- **Document segment**

Another serious problem with a moratorium is the harm it would do to school
choice and educational innovation in general. The A&M report was focused
specifically on charter schools, but its flawed logic could be and has been
aimed at non-charter focus schools and all open enrollment. With fully 30
percent of students in the BVSD currently open-enrolled, it is clear that
charter schools are but one of the many factors which cause year-to-year
enrollment changes at surrounding schools, and they are a relatively minor
one at that.
The bottom line in all of this is that parents make enrollment choices based
on what is best for their children, rather than on what is convenient or
efficient for public school administrators. Public charter schools in the
BVSD compose a small fraction of open-enrolled students, and a very small
fraction of total enrollment.
Additionally, student enrollment in charters has been well established for
years and subject to caps. How long can BVSD's administrators claim they
are still adapting district operations to the fact of open enrollment and
the small portion that constitutes charter school enrollment?
Apparently, as long as we are willing to believe them.
Tom Mahowald and John Jacus are members of the Summit Middle Charter School
board of directors.
Round 5: Boulder's Daily Camera Questions District's
Logic
Time Out? Not Now
Editorial by Boulder Daily Camera Staff
May 19, 2002
The proposed moratorium on new charter schools in the Boulder Valley School
District is a response to real problems but it's a needless and
misdirected response.
The school board is exploring the possibility of a "time out" on charter
schools, which are operated under contract with the district. No applications
are in the pipeline right now, so the short-term issue before the board is
whether to impose a moratorium on something that isn't happening. It's not
even clear that the moratorium would serve its intended purpose of blocking
future applications: State law provides that a school district "may reasonably
limit" the number of charter schools, but that ambiguous language wouldn't
deter a highly motivated parent group from challenging the district's policy.
School officials want to move forward anyway, in the belief that charter
schools have contributed to financial problems and worrisome enrollment trends.
We've heard that lament often in recent months so often that it's
beginning to have the feel of a campaign to single out and stigmatize charter
schools, which for all their distinctive qualities are public schools within
Boulder Valley. There are costs and benefits to the operation of charters.
The district tends to overstate the costs and minimize the benefits.

- **Problem details**
According to the text on the proposed charter school moratorium in the Boulder Valley School District, what percent of students in the BVSD are currently open-enrolled?

- **Provided material**
Surrogate-model predictions

At the ML-predicted HSE06 level, the first-neighbour pair formed by the Sc-on-Ga substitution and Ti occupying one Ga site in monoclinic Ga2O3 shows a complex binding energy for total charge +1 of 0.11 eV.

- **Task response**
30 percent